An instance of the SchedulerResult class that encapsulates the outcomes and statistics of task execution. This result provides insights into execution times, elapsed times, exceptions, and return values.

Return type:

SchedulerResult

class parallelism.core.scheduler_result.SchedulerResult[source]

The SchedulerResult class is a specialized container that inherits from the collections.namedtuple class, designed to hold and manage information related to task scheduling and execution results.

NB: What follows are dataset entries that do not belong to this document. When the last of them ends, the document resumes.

First-principles data

amorphous HfO2 surface with an OH density of 6.7 nm⁻², reaction Hf(NMe2)4 → HfC8H24N4(H)* (in which the surface's O-H bond parts, with what it took from the surface in brackets; Hf(NMe2)4 = tetrakis(dimethylamido)hafnium) at a full inhibitor layer of methoxytrimethylsilane (bound by SiMe3(OMe) + H* → SiC3H9* + CH4O; 2.5 per nm²), 1.19 nm² periodic slab model by ωB97M-V//r²SCAN+rVV10 (remark: not checked against measurements; an unconfirmed saddle; one patch of a glass that a learned potential made) → energy of the transition state with respect to the separated reactants -0.62 eV, activation barrier relative to the adsorbed state 0.43 eV, shift of the transition-state energy by the inhibitor, inhibited less uninhibited surface, each at its best site 2.02 eV
bare Cu(111), reaction [C4H9S]* + Hf(MeCp)2Me(OMe) → Me* + [C4H9S]Hf(MeCp)2(OMe)* (Hf(MeCp)2Me(OMe) = methoxo(methyl)bis(methylcyclopentadienyl)hafnium) at a full inhibitor layer of butanethiol (bound by BuSH → C4H9S* + ½ H2; 6.1 per nm²), 1.48 nm² cell by rev-vdW-DF2//r²SCAN+rVV10 (remark: not checked against measurements; a higher saddle may lie on the way; an inhibitor lifts off the surface, over an unknown barrier; includes a rearrangement of the surface; the top may be a constrained point on the way into the layer) → energy of the transition state with respect to the separated reactants 1.83 eV
clean (100)-oriented TiN surface, reaction Ru(tmm)(CO)3 → Ru(tmm)(CO)2* + CO* (Ru(tmm)(CO)3 = tricarbonyl(trimethylenemethane)ruthenium) at a full inhibitor layer of trimethoxy(propyl)silane (bound by Si(nPr)(OMe)3 → SiC5H13O2* + CH3O*; 1.7 per nm²), less one molecule per cell,, 1.78 nm² periodic slab model by r²SCAN+rVV10 (remark: not checked against measurements) → energy of the transition state with respect to the separated reactants -0.67 eV, activation barrier relative to the adsorbed state 1.02 eV, shift of the transition-state energy by the inhibitor, inhibited less uninhibited surface, each at its best site 0.10 eV, energy change of reaction from isolated reactants to adsorbed products -0.99 eV
amorphous Ta2O5 surface with an OH density of 4.7 nm⁻², reaction MoOF4 → MoOF3* + F*, 1.27 nm² periodic slab model by r²SCAN+rVV10 (remark: this method missed its lab check on barriers; one patch of a glass that a learned potential made; the slab has a lower form) → energy of the transition state with respect to the separated reactants -1.30 eV
amorphous Si3N4 film surface with NH2 and NH site densities of 4.3 and 4.3 nm⁻², respectively, reaction [C4H11O3Si]* + Mo(CO)6 → [C4H11O3Si]Mo(CO)5* + CO at a full inhibitor layer of butyltrihydroxysilane (bound by Si(nBu)(OH)3 + NH2* → SiC4H11O3* + NH3; 3.4 per nm²), 1.16 nm² periodic slab model by rev-vdW-DF2//r²SCAN+rVV10 (remark: not checked against measurements; from a constrained structure, not a true saddle; its edge-sharing tetrahedra may be unusually reactive; one patch of a glass that a learned potential made; the slab has a lower form) → energy of the transition state with respect to the separated reactants 1.43 eV, activation barrier relative to the adsorbed state 1.86 eV
clean tungsten (110) surface, reaction Zr(NMe2)4 → C8H23N4Zr* + H* (by C-H scission; Zr(NMe2)4 = tetrakis(dimethylamido)zirconium) at a full inhibitor layer of bis(dimethylamino)dimethylsilane (bound by SiMe2(NMe2)2 → SiC4H12N* + C2H6N*; 1.3 per nm²), 1.48 nm² periodic slab model by rev-vdW-DF2//r²SCAN+rVV10 (remark: not checked against measurements) → energy of the transition state with respect to the separated reactants 0.93 eV, activation barrier relative to the adsorbed state 1.60 eV, shift of the transition-state energy by the inhibitor, inhibited less uninhibited surface, each at its best site 4.14 eV
amorphous ZrO2, reaction Zr-O + H2O → Zr-OH + H-O of one molecule with one Zr-O bond, at one 2.05 Å bond picked as typical, with the attacked Zr bonded to 7 O, and the leaving O to 3 Zr at angles of 98° and 140° to the bond by rev-vdW-DF2 on r²SCAN+rVV10 geometries (remark: barely checked against measurements; a learned potential made the glass; other bonds change too; probably about 0.2 eV too low, to judge by coupled cluster on molecules; the search is unsure in glasses with a metal; the attacked bond doesn't fully break) → energy of the activated complex relative to the free gas and the bare glass 1.72 eV, activation barrier ΔE‡ referenced to the molecule's most stable precursor state at the bond 0.17 eV
SiBCN glass (H atomic fraction 8%, model stoichiometry Si28B24N54C8H10), reaction Si-C + H2O → Si-OH + H-C of one molecule with one Si-C bond, mean from a sample of 3 typical bonds by r²SCAN+rVV10 (remark: barely checked against measurements; the glass is a bond-switching model; this glass's gap and easiest reactions may be those of defects; probably about 0.2 eV too low, to judge by coupled cluster on molecules; many such bonds gave no path; at some sites the attacked bond doesn't fully break) → energy of the activated complex relative to the free gas and the bare glass 2.82 eV, activation barrier ΔE‡ referenced to the molecule's most stable precursor state at the bond 1.89 eV
clean ruthenium (0001) surface, reaction RuO4 → RuO3* + O* at a full inhibitor layer of (dimethylamino)trimethylsilane (bound by SiMe3(NMe2) → SiC5H14N* + ½ H2; 1.9 per nm²), 1.57 nm² periodic slab model by rev-vdW-DF2//r²SCAN+rVV10 (remark: not checked against measurements; from a constrained structure, not a true saddle; the inhibitors move aside, over an unknown barrier) → energy of the transition state with respect to the separated reactants -3.70 eV, shift of the transition-state energy by the inhibitor, inhibited less uninhibited surface, each at its best site 0.84 eV
amorphous SiO2 surface with an OH density of 4.1 nm⁻², reaction [CHO2]* + HfCp(NMe2)3 → NMe2* + [CHO2]Hf(C5H5)(NMe2)2 (HfCp(NMe2)3 = (cyclopentadienyl)tris(dimethylamido)hafnium) at a full inhibitor layer of HCOOH (bound by HCOOH + OH* → CHO2* + H2O; 4.1 per nm²), 1.45 nm² periodic slab model by ωB97M-V//r²SCAN+rVV10 (remark: not checked against measurements; one patch of a glass that a learned potential made; the slab has a lower form) → energy of the transition state with respect to the separated reactants 0.53 eV, activation barrier relative to the adsorbed state 1.25 eV, energy change of reaction from isolated reactants to adsorbed products -0.47 eV, reaction energy including product desorption, relative to the separated reactants -0.69 eV
amorphous Al2O3 with 7.2 OH per nm², reaction O-H* + MoOCl4 → O-MoOCl3* + HCl at a full inhibitor layer of ethanol (bound by EtOH + OH* → C2H5O* + H2O; 5.4 per nm²), 1.11 nm² cell by r²SCAN+rVV10 (remark: not checked against measurements; an unconfirmed saddle; one patch of a glass that a learned potential made; the slab has a lower form) → energy of the transition state with respect to the separated reactants -0.04 eV, activation barrier relative to the adsorbed state 0.48 eV, shift of the transition-state energy by the inhibitor, inhibited less uninhibited surface, each at its best site 1.23 eV
amorphous Si36O75H6 cell representing SiO2 with one OH per six silicon atoms, reaction Si-O + HCl → Si-Cl + H-O of one molecule with one Si-O bond, mean from a sample of 3 typical bonds by r²SCAN on r²SCAN+rVV10 geometries (remark: barely checked against measurements; the glass is a bond-switching model; probably about 0.2 eV too low, to judge by coupled cluster on molecules; at some sites the attacked bond doesn't fully break; at some sites it includes a lasting rearrangement of the glass) → energy of the activated complex relative to the free gas and the bare glass 1.91 eV
bare Co(0001), reaction Hf(NMe2)4 → C8H23HfN4* + H* (by C-H scission; Hf(NMe2)4 = tetrakis(dimethylamido)hafnium) at a full inhibitor layer of (dimethylamino)trimethylsilane (bound by SiMe3(NMe2) → SiC5H14N* + ½ H2; 2.0 per nm²), less one molecule per cell,, 1.47 nm² cell by rev-vdW-DF2//r²SCAN+rVV10 (remark: not checked against measurements; an unconfirmed saddle) → energy of the transition state with respect to the separated reactants -0.41 eV, activation barrier relative to the adsorbed state 0.61 eV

It encapsulates data about execution times, elapsed times, exceptions, and return values for various tasks.

from parallelism import scheduled_task, task_scheduler

def func1():
   return 12345

def func2():
   raise Exception('Custom exception message')

st1 = scheduled_task(executor=..., name='st1', target=func1, ..., continual=True)
st2 = scheduled_task(executor=..., name='st2', target=func2, ..., continual=True)
ts = task_scheduler(tasks=(st1, st2), ...)
property execution_time

A dictionary where each key represents a task name, and the corresponding value is the timestamp (datetime.datetime) when the task was started.

>>> ts.execution_time
{
   'st1': datetime.datetime(%Y, %m, %d, %H, %M, %S, %f),
   'st2': datetime.datetime(%Y, %m, %d, %H, %M, %S, %f),
}
property elapsed_time

A dictionary where each key represents a task name, and the corresponding value is the time in seconds (float) it took for the task to complete.

>>> ts.elapsed_time
{
   'st1': <time in seconds (float)>,
   'st2': <time in seconds (float)>,
}
property raise_exception

A dictionary where each key represents a task name, and the corresponding value is a RaiseException object that contains information about any exceptions raised during task execution. The RaiseException object has two properties: exception (an Exception object) and traceback (a str containing the exception’s traceback).

>>> ts.raise_exception
{
   'st2': RaiseException(
      exception=Exception('Custom exception message'),
      traceback=<content of traceback (str)>,
   ),
}
property return_value

A dictionary where each key represents a task name, and the corresponding value is the return value (typing.Any) from the task’s execution after completion. Note: continuous=True is required.

>>> ts.return_value
{
   'st1': 12345,
}
class parallelism.core.raise_exception.RaiseException[source]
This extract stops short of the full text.